## Figure 3.11

Use this forum to discuss the book: Using OpenMP - Portable Shared Memory Parallel Programming, by Barbara Chapman, Gabriele Jost and Ruud van der Pas Read the viewtopic.php?f=8&t=465 for book info and to download the examples. Post your feedback about the book and examples to this forum

### Figure 3.11

As someone learning OpenMP, I have looked at the Fortran code for Figure 3.11.
To test a range of sizes of problems, I have placed the code in a DO loop:
DO m = 500,25000,500
n = m
I have also used CPU_time and SYSTEM_CLOCK to time processor and elapsed times.

The test hardware is :HP Z400 : Intel(R) Xeon(R) W3520 CPU @ 2.67 GHz : 12.0 GB : Win 7 Enterprise
The test compiler is :Intel(R) Visual Fortran Intel(R) 64 Compiler XE for applications running on Intel(R) 64, Version 12.1.5.344 Build 20120612

I have found that the initialisation part of the code takes a significant amount of time, far more than the mxv code.
Code: Select all
`      print *, 'Initializing matrix B and vector c'      c(1:n) = 1.0      do i = 1, m         b(i,1:n) = i      end do`

My testing of alternative coding, such as:
" do j = 1,n; do i=1,m ; b(i,j) = i ; end do ; end do " or
" forall (i=1:m, j=1:n) b(i,j) = i "
These provided impriovement, but did not reduce the time to the mxv code.
My conclusion is that memory "grabbing" takes a significant amount of time. This is a real issue for teh total test time.

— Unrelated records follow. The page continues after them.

Relaxed structures from a DFT study of gaseous InHI; name: hydridoiodoindium

They can include metastable forms and fragments. An ion may have rearranged or come apart. Learned potentials proposed many of the starting structures.

The neutral form of InHI (1 H, 1 I and 1 In atoms, doublet), relaxed in ωB97X-D3(BJ):
3
pbc="F F F"
In 0.109 0.699 0.388
H -1.534 0.252 0.827
I 1.425 -0.95 -1.215

The cation of InHI (1 H, 1 I and 1 In atoms, charge +1, singlet), relaxed in ωB97X-D3(BJ):
3
pbc="F F F"
In -0.214 0.094 0.152
H -1.489 0.649 1.056
I 1.703 -0.742 -1.207

The anion of InHI (1 H, 1 I and 1 In atoms, charge -1, singlet), relaxed in ωB97X-D3(BJ):
3
pbc="F F F"
In 0.327 0.966 0.473
H -1.385 0.272 0.781
I 1.058 -1.238 -1.254

Relaxed structures: In0.3125Ga0.6875As0.25Sb0.75/Al0.0625Ga0.9375Sb on GaSb(001)

Each layer is strained to the substrate's lattice, and an alloy is one quasirandom cell.

A superlattice of the two layers (Al2As6Ga37In9Sb42), relaxed in r2SCAN:
96
Lattice="8.6394 0 0 0 8.6394 0 0 0 36.7864" pbc="T T T"
Ga 4.363 4.339 0.682
Ga 8.593 4.342 0.663
Ga 4.345 8.604 0.782
In 8.614 8.611 0.822
Sb 2.153 4.33 2.101
As 2.279 8.628 2.144
Sb 6.483 4.419 2.266
As 6.361 8.537 2.257
In 2.217 2.073 3.716
In 2.185 6.568 3.75
In 6.437 2.041 3.779
Ga 6.439 6.612 3.805
Sb 0.035 2.013 5.406
Sb 8.571 6.628 5.381
Sb 4.298 2.134 5.534
Sb 4.374 6.52 5.455
Ga 4.328 4.344 6.942
In 8.626 4.314 6.937
Ga 0.103 0.01 7.08
Ga 4.238 8.628 7.054
As 2.191 0.01 8.491
Sb 6.469 0.016 8.494
Sb 2.266 4.317 8.543
Sb 6.368 4.296 8.566
Ga 2.2 6.601 9.902
Ga 2.278 2.049 9.994
Ga 6.447 6.505 9.988
Ga 6.341 2.122 10.069
Sb 8.634 2.179 11.407
Sb 0.023 6.461 11.386
As 4.31 2.072 11.513
Sb 4.301 6.533 11.494
Ga 4.309 4.215 12.814
Ga 0.006 4.328 12.889
Ga 4.325 0.06 13.05
In 8.613 8.63 13.125
Sb 2.18 4.297 14.35
Sb 6.453 4.389 14.377
As 2.272 0.029 14.45
As 6.352 8.575 14.53
In 2.188 2.096 16.042
In 6.452 2.109 16.012
Ga 6.409 6.548 15.961
In 2.206 6.552 15.984
Sb 8.535 6.506 17.557
Sb 8.63 2.146 17.723
Sb 4.405 6.495 17.674
Sb 4.33 2.159 17.785
Ga 8.616 4.368 19.136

From a non-OMP viewpoint, I am also concerned that the inner loop "j" steps over a large memory footprint for b(i,j) (which is the problem in a matrix multiplication)
Code: Select all
`         do j = 1, n            a(i) = a(i) + b(i,j)*c(j)         end do`

I was pleased to see that for large GB sizes (up to 4.6gb), that memory accessing, associated with loss of cache did not appear to be an issue in this test.
I tested an alternative transposed MXV-t, but this did not show an improvement:
Code: Select all
`      a = 0!\$OMP PARALLEL DO DEFAULT(NONE)      &!\$OMP SHARED(m,n,a,b,c) PRIVATE(i,j)      do j = 1, n         do i = 1, m            a(i) = a(i) + b(i,j)*c(j)         end do      end do!\$OMP END PARALLEL DO`

or possibly
Code: Select all
`      do j = 1, n          a = a + b(:,j)*c(j)      end do`

I have created 3 test programs for the existing mxv routine, a transposed mxv and a transposed mxv using array syntax. While the transposed version performs better as a serial code, the OMP mvx routine in Fig 3.11 performs better. All perform significantlty better than the initialisation loop, where the memory for the arrays is being used !!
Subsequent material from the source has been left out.